On Election Day in 1996, TheAtlantic.com launched a weekly editorial cartoon feature drawn by Sage Stossel and named (aptly enough) "Sage, Ink." Since then, Stossel's whimsical work has been featured by the New York Times Week in Review, CNN Headline News, Cartoon Arts International/The New York Times Syndicate, The Boston Globe, Nieman Reports, Editorial Humor, The Provincetown Banner (for which she received a 2009 New England Press Association Award), and elsewhere. Her work has also been included in Best Editorial Cartoons of the Year, (2005, 2006, 2009, and 2010 editions) and Attack of the Political Cartoonists. Her children's book, On the Loose in Boston, was published in June 2009.

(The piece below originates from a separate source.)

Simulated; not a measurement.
{"formula": "BaMg9Pd3", "space_group": "C2/m", "property": "relaxed structure and formation energy", "method": {"name": "r²SCAN", "program": "dft", "known_error": "On alloys and other crystals with few anions or none in our tests, it missed measured formation enthalpies by 0.05 eV per atom and volumes by 1.5% on average. Its competing phases and elements may have used any of our builds. Put on one zero, their energies agreed within 0.13 meV per atom in nine of ten, but about one magnetic run in fifty ended in another state."}, "notes": ["A learned potential took the relaxation's first steps, and DFT finished it. No distortion of lower symmetry was looked for, except any that an order of spins or orbitals brings, so the crystal may be unstable against one.", "The hull is built from a list of measured and predicted phases of these elements, in the same method. Most of those were relaxed by a learned potential and then loosely by DFT, which in a few left the potential's cell as it was.", "In our tests the cohesive energies of 22 transition metals missed by 0.4 eV per atom on average, and a compound carries its elements' errors in proportion.", "The states at the Fermi level are averaged over about 0.1 eV.", "A label such as Mg1 counts that element's sites, in the structure's order.", "The formation energy is relative to bcc Ba, hcp Mg and fcc Pd (ferromagnetic in r²SCAN, unlike the real metal; the moments lower that metal by about 10 meV per Pd atom).", "Our list of phases has no other structure of this formula, so none was compared."], "structure": {"cell": {"a": 5.651, "b": 14.457, "c": 7.264, "beta": 110.31}, "sites": [["Ba", "2a", 0, 0, 0], ["Mg", "2c", 0, 0, 0.5], ["Mg", "8j", 0.0899, 0.3835, 0.2208], ["Mg", "8j", 0.1512, 0.1817, 0.3281], ["Pd", "2d", 0, 0.5, 0.5], ["Pd", "4e", 0.25, 0.25, 0]], "relaxed_in": "r²SCAN", "before_relaxation": {"source": "a calculated one from the Alexandria database", "space_group": "C2/m", "cell": {"a": 5.7, "b": 14.56, "c": 7.265, "beta": 110.39}, "sites": [["Ba", "2a", 0, 0, 0], ["Mg", "2c", 0, 0, 0.5], ["Mg", "8j", 0.09, 0.3835, 0.2216], ["Mg", "8j", 0.1502, 0.181, 0.3287], ["Pd", "2d", 0, 0.5, 0.5], ["Pd", "4e", 0.25, 0.25, 0]]}}, "values": {"formation_energy_eV_per_atom": -0.333, "energy_above_hull_meV_per_atom": 64, "cohesive_energy_eV_per_atom": 2.62, "band_gap_eV": 0.0, "states_at_fermi_level_per_eV_per_atom": 0.51, "unenhanced_sommerfeld_coefficient_mJ_per_K2_per_mol_of_atoms": 1.2, "density_g_per_cm3": 4.03, "volume_Å3_per_atom": 21.41, "magnetic_order": "none", "dimensions_of_bonding": 3, "is_polar": false, "nearest_neighbours_Å": {"Mg–Pd": 2.8, "Ba–Mg": 3.45}, "neighbours": {"Ba": "14 Mg at 3.45 to 3.66 Å and 6 Pd (2 at 3.75 and 4 at 3.88 Å)", "Mg1": "2 Pd at 2.83 Å, 8 Mg (4 at 3.01 and 4 at 3.15 Å) and 2 Ba at 3.63 Å [icosahedron]", "Mg2": "3 Pd (1 at 2.80, 1 at 2.81 and 1 at 2.85 Å), 7 Mg at 3.00 to 3.37 Å and 2 Ba at 3.58 and 3.66 Å [distorted icosahedron]", "Mg3": "3 Pd (1 at 2.81, 1 at 2.84 and 1 at 3.26 Å), 9 Mg at 3.00 to 3.48 Å and 1 Ba at 3.45 Å", "Pd1": "10 Mg (4 at 2.81, 2 at 2.83 and 4 at 3.26 Å) and 2 Ba at 3.75 Å [icosahedron]", "Pd2": "8 Mg at 2.80 to 2.85 Å, 2 Pd at 2.83 Å and 2 Ba at 3.88 Å [icosahedron]"}, "lowest_mixture_of_other_formulas": [{"formula": "Mg5Pd2", "space_group": "P6_3/mmc", "share_of_atoms": 0.754, "formation_energy_eV_per_atom": -0.468, "structure_is_from": "the Materials Project"}, {"formula": "BaMg2", "space_group": "P6_3/mmc", "share_of_atoms": 0.185, "formation_energy_eV_per_atom": -0.097, "structure_is_from": "the Materials Project"}, {"formula": "BaMg2Pd", "space_group": "Cmcm", "share_of_atoms": 0.061, "formation_energy_eV_per_atom": -0.43, "structure_is_by_analogy": true}], "energy_above_that_mixture_meV_per_atom": 64}, "notes_on_the_results": {"notes": ["No moments survive from a start with parallel spins."]}, "run_times": {"relaxation_and_ground_state": ["The learned potential PET-MAD, first guess at the structure, which DFT may not use (13 atoms): 13 s on 4 vCPUs (AMD EPYC).", "r²SCAN single point, 2 runs (13 atoms): 30 s (120 k-points, light settings) and 1.8 min (36 k-points, spin-polarised) on 4 vCPUs (Intel Xeon).", "r²SCAN single point, 2 runs (13 atoms): 17 s (120 k-points, spin-polarised, light settings) and 18 s (375 k-points) on 16 vCPUs (Intel Xeon).", "r²SCAN relaxation (13 atoms, 160 k-points, 4 steps): 18 s on 16 vCPUs (Intel Xeon).", "r²SCAN single point with band energies (13 atoms, 192 k-points, bands at 243 k-points): 26 s on 16 vCPUs (Intel Xeon).", "Together these used 31 vCPU-minutes."]}}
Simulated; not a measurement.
{"material": "amorphous Hf₄₉Al₄₀Zn₁₁ oxide", "nominal_atomic_percent": {"Al": 14.87, "Hf": 18.22, "O": 62.83, "Zn": 4.09}, "how_its_cells_were_made": "The learned potential PET-MAD-S 1.6 cooled 6 melts of about 99 atoms (starting temperature 4100 to 4400 K) at 90 to 96 K/ps, with its pressure corrected to DFT's, to 45% of their starting temperature, and then to 300 K in a few ps. VASP, in r²SCAN+rVV10 without spin, then relaxed each glass's atoms and volume at 0 K. Springs kept the hot anions from pairing. So fast a quench leaves more disorder than a real glass has, and the composition may really crystallise or unmix.", "cell": "Number 2 of 6. One cell's values scatter about the glass's.", "atoms_in_the_cell": {"Al": 16, "Hf": 18, "O": 64, "Zn": 4}, "structure": {"method": "A learned potential's quench, last relaxed in r²SCAN+rVV10 by our DFT code.", "cubic_cell_side_angstrom": 10.583, "positions_angstrom": {"Al": [[0.22, 1.79, 3.49], [0.2, 3.56, 0.39], [4.39, 0.36, 5.2], [5.88, 9.96, 9.36], [8.0, 0.28, 1.22], [2.96, 0.51, 2.52], [1.99, 2.69, 5.92], [5.55, 9.42, 2.88], [1.27, 2.52, 8.72], [5.77, 7.15, 0.74], [2.32, 5.34, 6.8], [9.92, 6.79, 6.23], [5.5, 4.22, 1.77], [0.37, 0.37, 5.97], [4.68, 7.86, 5.58], [2.75, 0.8, 10.4]], "Hf": [[3.22, 10.37, 7.8], [9.23, 6.52, 1.39], [9.55, 3.16, 6.97], [0.9, 8.35, 8.36], [8.21, 8.22, 9.43], [4.89, 3.72, 4.84], [2.68, 3.27, 1.69], [8.01, 3.28, 9.8], [4.61, 6.96, 8.45], [9.79, 9.0, 3.53], [7.08, 6.48, 3.74], [7.86, 9.14, 6.25], [7.22, 1.25, 4.22], [0.45, 9.1, 0.63], [4.53, 3.59, 8.92], [6.61, 1.68, 7.36], [8.44, 3.44, 2.23], [7.22, 5.63, 6.98]], "O": [[0.46, 1.45, 7.53], [7.84, 3.93, 7.86], [1.42, 2.2, 10.57], [6.15, 5.25, 5.14], [5.05, 8.55, 1.51], [1.73, 10.31, 9.27], [7.93, 6.59, 8.42], [5.14, 1.8, 4.48], [8.26, 7.79, 2.79], [6.62, 3.27, 3.18], [1.35, 3.73, 7.27], [4.25, 6.64, 10.49], [4.24, 3.91, 0.37], [1.35, 9.6, 6.74], [1.02, 6.6, 7.1], [6.7, 0.16, 2.49], [8.12, 7.13, 5.56], [3.14, 5.3, 8.41], [9.6, 8.12, 7.44], [9.33, 10.51, 6.44], [8.41, 1.74, 8.38], [3.63, 1.52, 1.23], [1.79, 7.82, 10.27], [0.11, 3.06, 2.16], [5.88, 8.15, 9.51], [7.26, 10.01, 10.51], [3.92, 9.41, 5.95], [3.1, 8.29, 8.14], [8.96, 1.8, 3.37], [4.13, 10.23, 9.94], [6.31, 0.12, 5.75], [0.18, 7.77, 2.11], [6.13, 2.47, 9.28], [9.56, 10.09, 1.7], [9.3, 4.56, 0.58], [10.24, 3.35, 9.19], [0.41, 0.02, 4.15], [0.36, 2.33, 5.24], [6.92, 3.99, 0.77], [4.07, 4.02, 2.93], [7.53, 7.07, 0.47], [1.54, 4.71, 0.74], [0.09, 7.74, 4.88], [5.65, 5.21, 8.33], [3.33, 6.72, 5.81], [5.18, 0.33, 7.94], [9.4, 5.06, 6.31], [5.83, 7.48, 6.85], [5.18, 3.05, 6.86], [7.92, 2.35, 5.83], [2.09, 10.11, 1.35], [4.1, 10.25, 3.52], [2.98, 4.11, 5.49], [2.07, 1.87, 3.21], [3.06, 2.0, 8.78], [8.47, 1.91, 0.68], [9.94, 7.34, 10.28], [2.94, 1.18, 6.06], [8.19, 9.86, 4.36], [9.97, 9.54, 9.52], [5.75, 8.14, 4.17], [8.62, 5.29, 3.04], [7.37, 9.69, 8.09], [5.84, 5.97, 2.18]], "Zn": [[2.44, 5.95, 10.29], [3.49, 8.65, 0.32], [1.88, 8.03, 5.6], [9.56, 0.31, 8.37]]}}, "density": {"method": "The volume that VASP's r²SCAN+rVV10 gave after the learned potential's quench.", "known_error": "It was 4% from the measured density (root mean square) in 45 oxide glasses and dense films.", "g_per_cm3": 6.91}, "thermal_conductivity": {"method": "Calculated by the harmonic theory of Allen and Feldman, in r²SCAN+rVV10 without spin, by our plane-wave PAW DFT code. That relaxed the cell's atoms again at its volume, to 0.003 eV/Å, and found its force constants by perturbation theory, at 500 eV and Γ. They were interpolated to 4×4×4 wavevectors, with the long-ranged forces of the Born charges. A mode's diffusivity sums its couplings to the others by the heat flux, and we gave that sum's delta function a Gaussian's standard deviation of 1.3 meV, which is four spacings of the lower half of the modes. The modes have Bose–Einstein statistics, and the structure is frozen at every temperature. Anharmonicity, the long free paths of sound waves, any electrons' heat and a film's interfaces are left out.", "known_error": "It usually reads low, and it failed its check on films. For about 55 bulk oxide glasses at room temperature, it gave a median 0.8 of the measured value, and 0.65 to 1.1 for eight in ten. About a quarter of those were measured as diffusivities, which we multiplied by our own heat capacities. For 19 oxide and nitride films the median was 0.8 too, but that range was 0.5 to 1.6, and it predicted the changes between one laboratory's films no better than assuming none. In–Zn and In–Ga–Zn oxides read 0.45 to 0.75, and no oxide of Hf or Zr could be checked. Other temperatures are nearly unchecked, and the cold values can be much lower still, as Si₃N₄'s was at 100 K.", "at_300_k_w_per_m_k": 0.888, "along_x_y_and_z_at_300_k_w_per_m_k": [0.884, 0.837, 0.943], "by_temperature_w_per_m_k": {"100 K": 0.371, "150 K": 0.553, "200 K": 0.699, "250 K": 0.808, "300 K": 0.888, "400 K": 0.991, "500 K": 1.05, "600 K": 1.08}}, "dielectric_response": {"method": "Perturbation theory in r²SCAN+rVV10 by our DFT code, on a shifted 2×2×2 mesh, with the ions' part from the harmonic modes at Γ. One soft mode can dominate that part in a cell.", "known_error": "These weren't themselves checked against measurements. In 356 oxide cells both constants were a median 2% above those of a method in VASP, whose static constant erred by about 25% against measured oxides. That one was 1.6 to 1.8 times too high for five of nine films with much La or Zr, and only 0.4 to 0.6 of the four highest measured constants, those of Nb₂O₅, SrTa₂O₆, LaLuO₃ and a bismuth borate.", "electronic_dielectric_constant": 3.72, "static_dielectric_constant": 15.8, "mean_born_charges_e": {"Al": 2.94, "Hf": 4.78, "O": -2.21, "Zn": 2.11}}, "run_times": ["r²SCAN+rVV10 relaxation, perturbation theory with a field and Allen–Feldman sums in our DFT code (102 atoms): 625 s on 16 vCPUs (AMD EPYC)."]}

Sage Stossel grew up in a suburb of Boston and attended Harvard University, where she majored in English and American Literature and Languages and did a weekly cartoon strip about college life, called "Jody," for the Harvard Crimson. From 2004 to 2007, she served as Books Editor of the Radcliffe Quarterly

After college she took what was intended to be a temporary summer position securing electronic rights to articles from The Atlantic's archive for use online. Intrigued by The Atlantic's rich history and the creative possibilities in helping to launch a digital edition of the magazine on the Web, she soon joined The Atlantic full time. As the site's former executive editor, she was involved in everything from contributing reviews, author interviews, and illustrations, to hosting message boards and producing a digital edition of The Atlantic for the Web.

Stossel lives in Cambridge, Massachusetts.